Reply to Thread Bookmark Thread
Posts 1 to 17 of 17
  1. #1

    User Info Menu

    This shouldn't be difficult, but it is somehow...

    I'm in the mecca of the jazz guitar universe, but I'm having a hard time finding a teacher. Partially, this is my fault because I have certain things in mind:

    1. I hope he's a good player and teacher. Organized, thoughtful and intelligent with a good method. I'm not new to the guitar or music theory, etc. (but I am to jazz) so it's hard for me to take lessons with these 18-year-old kids.

    There may be plenty of folks who fit the above, but then we run into,

    2. Price. I just can't afford $100 (or even more) per lesson, which seems to be the going rate for qualified guys here. I certainly would want to do weekly lessons, but at that rate, it's not possible. Not even $75.

    Trouble is, all the craigslist guys I have found for $25-50 an hour don't come close to No. 1 above. You get what you pay for...

    I know I can probably find something with skyped lessons in that price range, but it ain't as good, man. and it defeats the whole being in NYC thing.

    I wouldn't mind if someone would do bi-weekly lessons if they were good and knew how to keep me well occupied for two weeks, but I haven't found him or her yet.

    Please don't flame me with how good teaching is worth it. I know! And I'm not complaining or begrudging the price these teachers can command. I just can't swing it.

    Anyway, I just thought I'd put myself out there if anyone knew of anyone I can contact.

    Thank you.

  2.  

    The Jazz Guitar Chord Dictionary
     
  3. #2

    User Info Menu

    For the price range you desire why don't you got talk to the heads of the guitar department as some of the music schools in NYC, explain your situation. They can probably recommend some good students that teach. Maybe one of the non-big name teachers at the school who teaches.

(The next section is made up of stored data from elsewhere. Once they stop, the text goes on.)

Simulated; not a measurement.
{"formula": "Cs2KMnF6", "space_group": "Fm-3m", "property": "the elastic constants, and the bulk, shear and Young's moduli", "method": {"name": "small strains, starting from the crystal as relaxed in PBE", "program": "our DFT code", "run_in": "PBE", "as_run": ["Our DFT code strained the relaxed crystal, in PBE."], "in_general": "The cell is strained slightly along each independent direction, its atoms are relaxed, and the elastic constants are read from the stresses, in the ground state's own method and magnetic order. The moduli are Hill's means for a dense polycrystal at 0 K. They say how a perfect crystal gives at first, and nothing of when it yields or breaks. Our DFT code, VASP or ABINIT gives the forces and stresses, and our own scripts fit the constants to them. Outside our DFT code they also relax the atoms, and they correct VASP's stress for its cutoff."}, "notes": ["Our DFT code strained the relaxed crystal, in PBE."], "caution": "Some of these results are doubtful; see the notes after them.", "structure": {"cell": {"a": 9.202}, "sites": [["Cs", "8c", 0.25, 0.25, 0.25], ["K", "4a", 0, 0, 0], ["Mn", "4b", 0.5, 0.5, 0.5], ["F", "24e", 0.2859, 0, 0]], "relaxed_in": "PBE", "starting_structure": "a calculated one from the Materials Project"}, "values": {"bulk_modulus_in_GPa": null, "shear_modulus_in_GPa": null, "Young's_modulus_in_GPa": null}, "notes_on_the_results": {"notes": ["Stiffness: no reliable result. A strained cell lies 2.8 meV per atom lower than it would if its stress were linear in the strain, so the stresses give no reliable elastic constants. That can happen where a strain lets an open shell's orbitals or spins settle into another state, or where the crystal is near an instability.", "A linear fit to the stresses all the same gives, in GPa, C₁₁ = −12.7, C₁₂ = 52.3, C₄₄ = 13.1 (atoms relaxed under strains of about 1%, averaged over magnetic domains). By those the crystal would be mechanically unstable. These numbers may be far off, and don't count as results."]}, "run_times": {"this_calculation": ["Our DFT code, PBE relaxation in a fixed cell for the elastic constants, 5 runs (10 atoms, 11×11×11 k-mesh, spin-polarised): from 13 s (1 step) to 7.3 min (13 steps) on 16 vCPUs, summing to 18 min.", "Our DFT code, PBE single point for the elastic constants (10 atoms, 11×11×11 k-mesh, spin-polarised): 23 s on 16 vCPUs (AMD EPYC).", "Together these used 4.8 vCPU-hours."]}}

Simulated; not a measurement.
{"formula": "Zr3Mn8In", "space_group": "P3m1", "property": "magnetic moments under pressure", "method": {"name": "r²SCAN, from cells of slightly less and more volume with the shape and atoms relaxed, at 0 K", "program": "dft", "known_error": "In our tests of r²SCAN on three strongly magnetic metals, the net moment's fall with pressure was within 12% of the measured one in two of them, but three times too small in YFe₂, and in 29 crystals whose d ln m/d ln V was 1 or more, another meta-GGA found no magnetic order in half, and typically differed by a factor of two in the rest."}, "notes": ["r²SCAN can give V, Cr or Mn moments that are too large, or that the real metal lacks, and may then make it far too soft. In one test, on ten metals in which a third or more of the atoms were of those elements and had at least 1 μB, three bulk moduli were 24 to 43% below the measured ones, and the rest within 18%.", "The remaining notes are on the crystal's structure and ground state.", "A non-collinear magnetic order, of which none was calculated, may be lower.", "r²SCAN can give a metal moments that are too large, or that the real one lacks, and can choose the wrong order.", "r²SCAN's large moments on Mn made several metals' volumes over 5% too large in our tests."], "caution": "The crystal's structure or ground state is in some doubt; see the notes after the results.", "structure": {"cell": {"a": 5.235, "c": 8.35}, "sites": [["Zr", "1a", 0, 0, 0], ["Zr", "1a", 0, 0, 0.3575], ["Zr", "1b", "1/3", "2/3", 0.505], ["Mn", "1c", "2/3", "1/3", 0.4296], ["Mn", "1c", "2/3", "1/3", 0.9325], ["Mn", "3d", 0.4966, 0.5034, 0.186], ["Mn", "3d", 0.8376, 0.1624, 0.6796], ["In", "1b", "1/3", "2/3", 0.8729]], "relaxed_in": "r²SCAN", "starting_structure": "a calculated one, made by putting other elements into a structure from the Materials Project or the Crystallography Open Database and relaxing it with the learned potential PET-OMat"}, "values": {"log_moment_slope_with_log_volume": 1.19, "hydrostatic_bulk_modulus_GPa": 77.0}, "ground_state": {"method": "r²SCAN", "program": "dft", "energy_above_hull_meV_per_atom": 14, "magnetic_order": "antiferromagnetic"}, "notes_on_the_results": {"notes": ["With 2% less and more volume (steps of 0.02 in ln V), and the shape and atoms relaxed, in the same magnetic order, the pressure changes by +1.60 and −1.48 GPa, which is a bulk modulus of 77.0 GPa. Each 1% of volume changes a by 0.34% and c by 0.32%.", "The integral of the spin density's size, which is 2.52 μB per atom, changes by −2.44% when squeezed and by +2.32% when stretched, so d ln m/d ln V is 1.19.", "The remaining notes are on the crystal's structure and ground state.", "In its magnetic order, a distortion strains the crystal by up to 1.2% and shifts atoms by up to 0.08 Å, which is averaged out in the structure that is given."]}, "run_times": {"this_property": ["r²SCAN relaxation in a fixed cell, 7 runs (24 atoms, 216 k-points, spin-polarised): from 3.3 min (4 steps) to 6.1 min (6 steps) on 16 vCPUs, summing to 32 min."]}}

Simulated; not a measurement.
{"formula": "Sr2CaAu4Zn3", "space_group": "P-4m2", "property": "Bader charges", "method": {"name": "r²SCAN, with Bader's analysis of the density", "program": "our DFT code", "known_error": "In our tests on over 100 crystals, our DFT code's and VASP's mean charges of an element differed by 0.01 e in the median, and by about 0.3 e at most, in perchlorates, where our DFT code's match a calculation with all the electrons."}, "notes": ["Sites are numbered by element in the order of the structure's list, and are given only where an element's atoms differ by 0.05 e or more.", "A Bader charge is not an oxidation state: in a salt it's usually smaller, and in an alloy it also counts how the atoms share the space.", "Our own script averages the atoms' charges, and gives any maximum of the density on a bond between two like atoms of a non-metal or metalloid to those atoms.", "Electrons between the atoms, as in an electride, count as an atom's unless the density has a maximum there.", "The values leave out spin–orbit coupling."], "values": {"mean_charges_e": {"Sr": 1.44, "Ca": 1.34, "Au": -1.13, "Zn": 0.1}, "charges_of_unlike_sites_e": {"Au1": -0.83, "Au2": -0.84, "Au3": -1.43, "Zn1": -0.17, "Zn2": 0.24}, "mean_basin_volumes_Å3": {"Sr": 20.0, "Ca": 14.3, "Au": 30.5, "Zn": 18.3}}, "structure": {"cell": {"a": 4.483, "c": 11.517}, "sites": [["Sr", "2g", 0, 0.5, 0.2773], ["Ca", "1a", 0, 0, 0], ["Au", "1c", 0.5, 0.5, 0.5], ["Au", "1d", 0, 0, 0.5], ["Au", "2g", 0, 0.5, 0.84], ["Zn", "1b", 0.5, 0.5, 0], ["Zn", "2g", 0, 0.5, 0.6171]], "relaxed_in": "r²SCAN", "starting_structure": "a calculated one from the Alexandria database"}, "ground_state": {"method": "r²SCAN", "program": "our DFT code", "energy_above_hull_meV_per_atom": 71, "magnetic_order": "none"}, "run_times": {"this_property": ["Our DFT code, r²SCAN single point with Bader charges (10 atoms, 384 k-points): 53 s on 4 vCPUs (Intel Xeon)."]}}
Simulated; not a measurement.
{"formula": "Y7Zr", "space_group": "Fm-3m", "property": "plasma frequency and Fermi velocity", "method": {"name": "r²SCAN", "program": "The DFT code and BoltzTraP2 26.3.1", "known_error": "In our tests on 28 metals, its plasma frequencies missed the measured ones by 13% in the median and were mostly too high, most of all in the magnets Fe and FeSn, at 1.7 and 2.6 times the measured."}, "notes": ["BoltzTraP2 interpolated the bands from 2480 irreducible k-points. The sums over the Fermi surface are at 300 K, without spin–orbit coupling, averaged over magnetic domains. The plasma frequency is Drude's, unscreened. All electrons are taken to have one mean free path λ, which isn't calculated. Correlations that make electrons heavier are left out.", "These are the figures of the magnetic order that is given, and can change much with that order.", "The remaining notes are on the crystal's structure and ground state.", "r²SCAN can give a metal moments that are too large, or that the real one lacks, and can choose the wrong order."], "caution": "The crystal's structure or ground state is in some doubt; see the notes after the results.", "values": {"plasma_frequency_eV": 2.01, "rms_fermi_velocity_1e5_m_per_s": 1.92, "resistivity_times_mean_free_path_1e-16_ohm_m2": 25.8}, "structure": {"cell": {"a": 10.098}, "sites": [["Y", "4a", 0, 0, 0], ["Y", "24d", 0, 0.25, 0.25], ["Zr", "4b", 0.5, 0.5, 0.5]], "relaxed_in": "r²SCAN", "starting_structure": "a calculated one from the Alexandria database"}, "ground_state": {"method": "r²SCAN", "program": "dft", "energy_above_hull_meV_per_atom": 121, "magnetic_order": "antiferromagnetic"}, "notes_on_the_results": {"notes": ["On their own k-mesh, these sums have 1.35 states per eV and atom at the Fermi level.", "The remaining notes are on the crystal's structure and ground state.", "In its magnetic order, a distortion strains the crystal by up to 0.6%, which is averaged out in the structure that is given."]}, "run_times": {"this_property": ["r²SCAN single point with band energies, 16 runs (16 atoms, 196 k-points, spin-polarised): from 55 s (bands at 28 k-points) to 2.7 min (bands at 496 k-points) on 16 vCPUs (AMD EPYC), summing to 30 min.", "BoltzTraP2, band interpolation and Boltzmann transport, 6 runs (16 atoms): from 6 s (28 bands, 58 irreducible k-points) to 60 s (30 bands, 2,480 irreducible k-points) on 4 vCPUs (Intel Xeon), summing to 1.7 min.", "Together these used 8.2 vCPU-hours."]}}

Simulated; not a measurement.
{"formula": "SrC2", "space_group": "C2/c", "property": "electric field gradients and quadrupole couplings", "method": {"name": "r²SCAN", "program": "dft", "known_error": "In our tests on 74 crystals, 83 quadrupole couplings of various elements lay typically 10% from the measured ones, and within 25% four times in five, though small ones can be far off."}, "notes": ["The gradients are for atoms at rest. Vzz is the tensor's principal value of largest size. A coupling is the size of eQVzz/h, for the isotope's tabulated quadrupole moment Q (Stone, IAEA, INDC(NDS)-0833, 2021).", "The remaining notes are on the crystal's structure and ground state.", "The gap in r²SCAN is typically 20 to 30% too narrow, by our tests."], "values": {"sites": {"Sr": {"Vzz_1e21_V_per_m2": 2.91, "asymmetry": 0.02, "Vzz_axis": "at 78° to its shortest bond (to C)", "isotope": "87Sr", "quadrupole_coupling_size_MHz": 21.4, "highest_NQR_line_MHz": 3.57}, "C": {"Vzz_1e21_V_per_m2": -6.91, "asymmetry": 0.01}}}, "structure": {"cell": {"a": 7.04, "b": 4.455, "c": 7.717, "beta": 107.29}, "sites": [["Sr", "4e", 0, 0.1796, 0.25], ["C", "8f", 0.2218, 0.3543, 0.9439]], "relaxed_in": "r²SCAN", "starting_structure": "a calculated one from the Materials Project"}, "ground_state": {"method": "r²SCAN", "program": "dft", "energy_above_hull_meV_per_atom": 0, "magnetic_order": "none"}, "run_times": {"this_property": ["r²SCAN single point with electric field gradients (6 atoms, 324 k-points): 11 s on 4 vCPUs (Intel Xeon)."]}}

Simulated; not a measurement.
{"formula": "TiNiAl", "space_group": "P-62m", "property": "electric field gradients and quadrupole couplings", "method": {"name": "r²SCAN", "program": "our DFT code", "known_error": "In our tests on 74 crystals, 83 quadrupole couplings of various elements lay typically 10% from the measured ones, and within 25% four times in five, though small ones can be far off."}, "notes": ["The gradients are for atoms at rest. Vzz is the tensor's principal value of largest size. A coupling is the size of eQVzz/h, for the isotope's tabulated quadrupole moment Q (Stone, IAEA, INDC(NDS)-0833, 2021). A site's number counts its element's sites in the structure's order."], "caution": "Some of these results are doubtful; see the notes after them.", "structure": {"cell": {"a": 6.744, "c": 3.169}, "sites": [["Ti", "3f", 0.4004, 0, 0], ["Ni", "1a", 0, 0, 0], ["Ni", "2d", "1/3", "2/3", 0.5], ["Al", "3g", 0.738, 0, 0.5]], "relaxed_in": "r²SCAN", "starting_structure": "a calculated one from the Alexandria database"}, "values": {"sites": {"Ti": {"Vzz_1e21_V_per_m2": 1.67, "asymmetry": 0.54, "isotope": "49Ti", "quadrupole_coupling_size_MHz": 9.96, "highest_NQR_line_MHz": 2.07}, "Ni1": {"Vzz_1e21_V_per_m2": 1.91, "asymmetry": 0.0, "isotope": "61Ni", "quadrupole_coupling_size_MHz": 7.48, "highest_NQR_line_MHz": 3.74}, "Ni2": {"Vzz_1e21_V_per_m2": 3.54, "asymmetry": 0.0, "isotope": "61Ni", "quadrupole_coupling_size_MHz": 13.8, "highest_NQR_line_MHz": 6.92}, "Al": {"Vzz_1e21_V_per_m2": 1.18, "asymmetry": 0.12, "Vzz_axis": "along c", "isotope": "27Al", "quadrupole_coupling_size_MHz": 4.17, "highest_NQR_line_MHz": 1.25}}}, "ground_state": {"method": "r²SCAN", "program": "our DFT code", "energy_above_hull_meV_per_atom": 0, "magnetic_order": "none"}, "notes_on_the_results": {"notes": ["By Löwdin's projections, Al's p orbital along the axis of Vzz holds 0.83 electrons, and the two across it 0.93 each on average. These counts move charge from anions to cations, so they compare only between sites with like neighbours, and to about 0.03 electron. In our tests an imbalance of under 0.2 electron followed the gradient poorly.", "The gradient at Ni1 and Ni2 is less sure than the known error says. In our repeats of gradients over 0.3 × 10²¹ V/m² that passed our other checks, our DFT code's and VASP's sizes differed by over a quarter at 17 of 48 sites of Ni and 12 of 44 of Ir, against 4% of all others.", "At Ti, Ni1 and Ni2, a coarser mesh of k-points may change the gradient by up to a quarter, or by 0.04 × 10²¹ V/m² where it is small.", "The remaining notes are on the crystal's structure and ground state.", "Learned potentials relaxed some other structures of this formula and put them higher, and DFT didn't calculate them, so one may still be lower."]}, "run_times": {"this_property": ["Our DFT code, r²SCAN single point with electric field gradients (9 atoms, 3,744 k-points): 27 s on 16 vCPUs (AMD EPYC).", "Our DFT code, r²SCAN single point with electric field gradients (9 atoms, 2,000 k-points): 60 s on 4 vCPUs (AMD EPYC).", "Our DFT code, r²SCAN single point (9 atoms, 1,024 k-points): 48 s on 4 vCPUs (AMD EPYC).", "Together these used 14 vCPU-minutes."]}}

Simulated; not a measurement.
{"formula": "Ti2Pd2GaSb", "space_group": "I-42d", "property": "piezoelectric response", "method": {"name": "r²SCAN, from the Berry phases and stresses of strained cells, the Born charges and the vibrations at Γ, at 0 K", "program": "dft", "known_error": "In our tests of r²SCAN on three crystals like wurtzite, d₃₃ was 2 to 20% from the measured one, and a soft crystal's coefficients, or those whose electrons' and atoms' parts largely cancel, can be much further off."}, "notes": ["The coefficients are the independent ones of one domain, in Voigt's notation, with x along a and y in the plane of a and b. e is for a held strain, and d for a free crystal. Both change sign in the inverted crystal.", "The values leave out spin–orbit coupling.", "The remaining notes are on the crystal's structure and ground state.", "In an intermetallic compound, boride, carbide or silicide of a transition metal, the gap in r²SCAN can be too wide as well as too narrow."], "structure": {"cell": {"a": 6.068, "c": 12.092}, "sites": [["Ti", "8c", 0, 0, 0.2438], ["Pd", "8d", 0.242, 0.25, 0.125], ["Ga", "4a", 0, 0, 0], ["Sb", "4b", 0, 0, 0.5]], "relaxed_in": "r²SCAN", "starting_structure": "a calculated one from the Open Quantum Materials Database"}, "values": {"largest_longitudinal_e_C_per_m2": 0.06, "largest_longitudinal_d_pC_per_N": 0.5, "largest_shear_d_pC_per_N": 1.6, "size_of_hydrostatic_d_pC_per_N": 0.0, "largest_longitudinal_g_mV_m_per_N": 1.9, "largest_thickness_coupling_k2_percent": 0.0, "largest_shear_thickness_coupling_k2_percent": 0.0, "largest_clamped_film_e31f_C_per_m2": 0.11, "largest_harvesting_figure_GPa": 0.05, "e_C_per_m2": {"e14": 0.03, "e36": 0.11}, "d_pC_per_N": {"d14": 0.4, "d36": 1.6}, "elastic_constants_GPa": {"C11": 182, "C12": 111, "C13": 110, "C33": 180, "C44": 66.5, "C66": 66.4}}, "ground_state": {"method": "r²SCAN", "program": "dft", "energy_above_hull_meV_per_atom": 8, "magnetic_order": "none"}, "notes_on_the_results": {"notes": ["The longitudinal e is largest in size along (x, y, z) = (0.58, 0.58, 0.58), at +0.06 C/m². Of that, +0.10 comes from the electrons with the atoms held, and −0.04 from the atoms' shifts.", "A plate's most nearly longitudinal thickness vibration has a coupling k² of under 0.1%, however the plate is cut. A shear thickness vibration's k² is under 0.1% in any cut.", "In a film that its substrate holds in the plane, the transverse coefficient e₃₁,f, which is the charge on its faces for a stretch in the plane, is up to 0.11 C/m² in size, with the film's normal along c. With that normal, e₃₁,f is −0.11 C/m² for a stretch along (x, y, z) = (0.71, −0.71, 0.00), against +0.11 for one across that. Of the −0.11, −0.10 comes from the electrons with the atoms held, and −0.01 from the atoms' shifts. The harvesting figure e₃₁,f²/ε is under 0.1 GPa.", "In size, the largest longitudinal d is 0.5 pC/N, along (x, y, z) = (0.58, 0.58, 0.58). The largest voltage coefficient g of a plate with electrodes on its faces, which is d over the free crystal's permittivity, both along its normal, is 1.9 mV m/N, along (x, y, z) = (0.58, 0.58, 0.58). The largest shear coefficient of any cut is 1.6 pC/N in size, with the field along c, and the shear in the plane normal to the field. The crystal isn't polar, so an equal pressure on all sides gives no polarisation."]}, "run_times": {"this_property": ["r²SCAN DFPT Γ-point phonons, permittivity and Born charges with their ground state (12 atoms, 200 k-points, further k-points of its own for the field's response): 2.3 min on 16 vCPUs (Intel Xeon).", "r²SCAN single point with Berry-phase polarisation (12 atoms, 8×8×8 k-mesh): 52 s on 4 vCPUs (Intel Xeon).", "r²SCAN single point with Berry-phase polarisation, 4 runs (12 atoms, 8×8×8 k-mesh): 21 to 52 s each on 16 vCPUs, summing to 2.6 min.", "Together these used 82 vCPU-minutes."]}}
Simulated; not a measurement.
{"formula": "BaSrB12", "space_group": "Fm-3m", "property": "plasma frequency and Fermi velocity", "method": {"name": "r²SCAN", "program": "The DFT code and BoltzTraP2 26.3.1", "known_error": "In our tests on 28 metals, its plasma frequencies missed the measured ones by 13% in the median and were mostly too high, most of all in the magnets Fe and FeSn, at 1.7 and 2.6 times the measured."}, "caution": "Some of these results are doubtful; see the notes after them.", "values": {"plasma_frequency_eV": null, "rms_fermi_velocity_1e5_m_per_s": null, "resistivity_times_mean_free_path_1e-16_ohm_m2": null}, "structure": {"cell": {"a": 8.459}, "sites": [["Ba", "4a", 0, 0, 0], ["Sr", "4b", 0.5, 0.5, 0.5], ["B", "48g", 0.1023, 0.25, 0.25]], "relaxed_in": "r²SCAN", "starting_structure": "a calculated one from the Alexandria database"}, "ground_state": {"method": "r²SCAN", "program": "dft", "energy_above_hull_meV_per_atom": 4, "magnetic_order": "none"}, "notes_on_the_results": {"notes": ["BoltzTraP2 interpolated the bands from 328 irreducible k-points. The sums over the Fermi surface are at 300 K, without spin–orbit coupling. The plasma frequency is Drude's, unscreened. All electrons are taken to have one mean free path λ, which isn't calculated. Correlations that make electrons heavier are left out. The figures below failed a check, so they are only a guide, and aren't given as values.", "The plasma frequency is 0.29 eV in all directions. The root-mean-square velocity is 2.39 × 10⁵ m/s. On their own k-mesh, these sums have 0.006 states per eV and atom at the Fermi level.", "The resistivity times λ is 1500 × 10⁻¹⁶ Ω m² in all directions. A product of over 999 isn't given as a value, since it is only rough, and the k-mesh's noise can make it far too low.", "With under 0.02 states per eV and atom at the Fermi level the sums are unsure, since the k-meshes may miss or misjudge such small pockets of carriers. The valence and conduction bands overlap by next to nothing, if at all, so the number of carriers depends strongly on the temperature.", "The remaining notes are on the crystal's structure and ground state.", "The ground state's bands, in r²SCAN, touch or overlap only slightly, and that functional can close a real gap."]}, "run_times": {"this_property": ["r²SCAN single point with band energies, 2 runs (14 atoms, 6×6×6 k-mesh): 9 s (bands at 29 k-points) and 9 s (bands at 56 k-points) on 4 vCPUs (AMD EPYC).", "r²SCAN single point with band energies, 5 runs (14 atoms, 6×6×6 k-mesh): from 6 s (bands at 145 k-points) to 8 s (bands at 320 k-points) on 16 vCPUs (AMD EPYC), summing to 36 s.", "BoltzTraP2, band interpolation and Boltzmann transport, 4 runs (14 atoms, 4 bands): from 5 s (29 irreducible k-points) to 7 s (328 irreducible k-points) on 4 vCPUs (AMD EPYC), summing to 22 s.", "Together these used 12 vCPU-minutes."]}}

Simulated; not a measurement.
{"formula": "BiIn2Se4I", "space_group": "Pnma", "property": "band gap", "method": {"name": "HSE06, without phonons or spin–orbit coupling, but for the values that name the coupling", "program": "dft", "known_error": "In our tests on 56 compounds of Tl, Pb or Bi, HSE06 without spin–orbit coupling missed the measured gap by 0.5 eV on average, and was usually too wide."}, "notes": ["HSE06's band edges were sought on its k-mesh, at points where the ground state's bands lie at or near their edges, and where its own levels pointed to a narrower gap. So a place that symmetry doesn't fix is usually taken from those bands, and is only rough.", "The change that spin–orbit coupling makes to the gap is from HSE06 made self-consistent with it.", "HSE06's band edges weren't searched for again with the coupling, so its gap with that may really be narrower.", "In our tests on 16 gaps under 4 eV, HSE06 with the coupling was 0.2 eV narrower than measured on average, and it can be 1 eV narrower in an ionic crystal.", "Coordinates of k are in the reciprocal axes of the conventional cell."], "caution": "The crystal's structure or ground state is in some doubt; see the notes after the results.", "structure": {"cell": {"a": 13.706, "b": 4.102, "c": 16.82}, "sites": [["Bi", "4c", 0.0392, 0.25, 0.1116], ["In", "4c", 0.243, 0.25, 0.4981], ["In", "4c", 0.3929, 0.25, 0.8624], ["Se", "4c", 0.1074, 0.25, 0.9601], ["Se", "4c", 0.2204, 0.25, 0.3348], ["Se", "4c", 0.3236, 0.25, 0.6426], ["Se", "4c", 0.3854, 0.25, 0.0176], ["I", "4c", 0.0625, 0.25, 0.7226]], "relaxed_in": "r²SCAN+rVV10", "starting_structure": "a calculated one from the Materials Project"}, "values": {"band_gap_eV": 2.14, "gap_type": "indirect", "valence_top_at": "Γ", "conduction_bottom_at": "near k = (0.33, 0, 0)", "least_direct_gap_eV": 2.19, "least_direct_gap_at": "near k = (0.29, 0, 0.21)", "band_gap_with_spin_orbit_eV": 1.75, "least_direct_gap_with_spin_orbit_eV": 1.78}, "ground_state": {"method": "r²SCAN+rVV10", "program": "dft", "energy_above_hull_meV_per_atom": 0, "band_gap_eV": 1.76, "band_gap_with_spin_orbit_eV": 1.4, "magnetic_order": "none"}, "notes_on_the_results": {"notes": ["At their nearest, the two edges' k-points lie 0.15 Å⁻¹ apart.", "The remaining notes are on the crystal's structure and ground state.", "The ground state's band edges weren't searched for again with spin–orbit coupling, so its gap with that may be too wide."]}, "run_times": {"this_property": ["HSE06 single point with band energies, 2 runs (32 atoms, 6 k-points): 49 s (bands at 2 k-points) and 1.7 min (bands at 10 k-points) on 32 vCPUs (AMD EPYC).", "HSE06+SOC single point with band energies (32 atoms, 6 k-points, bands at 2 k-points): 4.6 min on 32 vCPUs (AMD EPYC).", "Together these used 3.8 vCPU-hours."]}}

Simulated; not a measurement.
{"formula": "In3GaSb4", "space_group": "I-42m", "property": "band gap under pressure", "method": {"name": "r²SCAN+rVV10, from cells of slightly less and more volume with the shape and atoms relaxed, at 0 K", "program": "dft", "known_error": "In our tests of r²SCAN on nine mostly stiff crystals without moments, the gap's dE/d ln V was on average 1.0 eV from the measured one and its dE/dP 7 meV per GPa, though a soft crystal's error per GPa can be many times that."}, "notes": ["The remaining notes are on the crystal's structure and ground state.", "With spin–orbit coupling a gap in r²SCAN+rVV10 is usually too narrow, so it needn't be nearer the real one than the gap without."], "caution": "Some of these results are doubtful; see the notes after them.", "values": {"gap_slope_with_pressure_meV_per_GPa": 130, "gap_slope_with_log_volume_eV": -6.23, "least_direct_gap_slope_with_log_volume_eV": -6.23, "hydrostatic_bulk_modulus_GPa": 47.9}, "structure": {"cell": {"a": 6.419, "c": 12.813}, "sites": [["In", "2a", 0, 0, 0], ["In", "4d", 0, 0.5, 0.25], ["Ga", "2b", 0, 0, 0.5], ["Sb", "8i", 0.2384, 0.2384, 0.3794]], "relaxed_in": "r²SCAN+rVV10", "starting_structure": "a calculated one from the Alexandria database"}, "ground_state": {"method": "r²SCAN+rVV10", "program": "dft", "energy_above_hull_meV_per_atom": 5, "band_gap_eV": 0.16, "band_gap_with_spin_orbit_eV": 0.0, "magnetic_order": "none"}, "notes_on_the_results": {"notes": ["With 1% less and more volume (steps of 0.01 in ln V), and the shape and atoms relaxed, the pressure changes by +0.49 and −0.47 GPa, which is a bulk modulus of 47.9 GPa. Each 1% of volume changes a by 0.34% and c by 0.33%.", "The r²SCAN+rVV10 gap changes by +62 meV when squeezed and by −62 meV when stretched, so dE/d ln V is −6.23 eV and dE/dP is 130.0 meV per GPa.", "The gap stays direct, so the least direct gap has nearly the same slope.", "Spin–orbit coupling closes the gap in r²SCAN+rVV10, so these values, which leave it out, may be far off.", "The remaining notes are on the crystal's structure and ground state.", "In r²SCAN+rVV10, a gap as narrow as this crystal's is often half the real one, or less."]}, "run_times": {"this_property": ["r²SCAN+rVV10 relaxation in a fixed cell, 5 runs (8 atoms, 147 k-points): from 7 s (1 step) to 9 s (3 steps) on 16 vCPUs, summing to 40 s.", "r²SCAN+rVV10 single point with band energies, 3 runs (8 atoms): from 8 s (5×5×5 k-mesh, bands at 61 k-points) to 14 s (147 k-points, bands at 90 k-points) on 16 vCPUs (AMD EPYC), summing to 31 s.", "Together these used 19 vCPU-minutes."]}}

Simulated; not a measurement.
{"formula": "MoFeSb", "space_group": "F-43m", "property": "a calculation that gave no result", "of": {"calculation": "the spins' linear response", "settings": {"transition": "Curie", "functional": "r2SCAN"}}, "method": {"name": "the spins' linear response, for the crystal as relaxed in r²SCAN", "program": "dft"}, "notes": ["The remaining notes are on the crystal's structure and ground state.", "r²SCAN puts the magnetic metals Cr, Fe and Co too low in energy beside many of their compounds, so one that has been made can seem unstable, most of all where that element is among its competing phases.", "r²SCAN can give a metal moments that are too large, or that the real one lacks, and can choose the wrong order."], "structure": {"cell": {"a": 5.856}, "sites": [["Mo", "4a", 0, 0, 0], ["Fe", "4c", 0.25, 0.25, 0.25], ["Sb", "4b", 0.5, 0.5, 0.5]], "relaxed_in": "r²SCAN", "starting_structure": "a calculated one from the Open Quantum Materials Database"}, "ground_state": {"method": "r²SCAN", "program": "dft", "energy_above_hull_meV_per_atom": 229, "magnetic_order": "ferromagnetic"}, "notes_on_the_results": {"notes": ["The calculation in r²SCAN gave no ordering temperature. The response couldn't be completed, as happens where a moment dies on the finer mesh or the state is unstable, so there are no values."]}, "run_times": {"this_calculation": ["r²SCAN single point (3 atoms, 7×7×7 k-mesh, spin-polarised, light settings): 7 s on 4 vCPUs (Intel Xeon).", "r²SCAN single point with exchange couplings, stopped by an error (3 atoms, 12×12×12 k-mesh, spin-polarised): 87 s on 16 vCPUs (AMD EPYC).", "Together these used 24 vCPU-minutes."]}}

    When I was in music school some of the best teachers were people I never heard of before, working pro's who were good teachers.
    No, I'm not going to give you the answer to your question. I don't want to deny you the pleasure you'll receive when you figure it out yourself. -- Bill Evans talking to his brother.

  4. #3
    I might let go of the once-per-week restriction . I don't know that quantity-vs-quality of lessons is the exchange you want to make. Put what you think you can afford - weekly - into the cookie jar and take a lesson periodically. Once or twice a month is plenty for many people, especially in something like jazz. The more advanced the instruction/assignments generally, the less often instruction is actually needed/ beneficial.

  5. #4

    User Info Menu

    Good thoughts guys. Thanks.

    I have been playing and teaching all my life. Once a week is always the standard. Why would it be different for jazz?

  6. #5
    Quote Originally Posted by mistyguy View Post
    Good thoughts guys. Thanks.

    I have been playing and teaching all my life. Once a week is always the standard. Why would it be different for jazz?
    The more difficult the material you're working on, the more time needed? "Work on this for a month and get back to me" probably doesn't fly with beginner students, but it's more common practice for advanced studies.

  7. #6

    User Info Menu

    Quote Originally Posted by mistyguy View Post
    Good thoughts guys. Thanks.

    I have been playing and teaching all my life. Once a week is always the standard. Why would it be different for jazz?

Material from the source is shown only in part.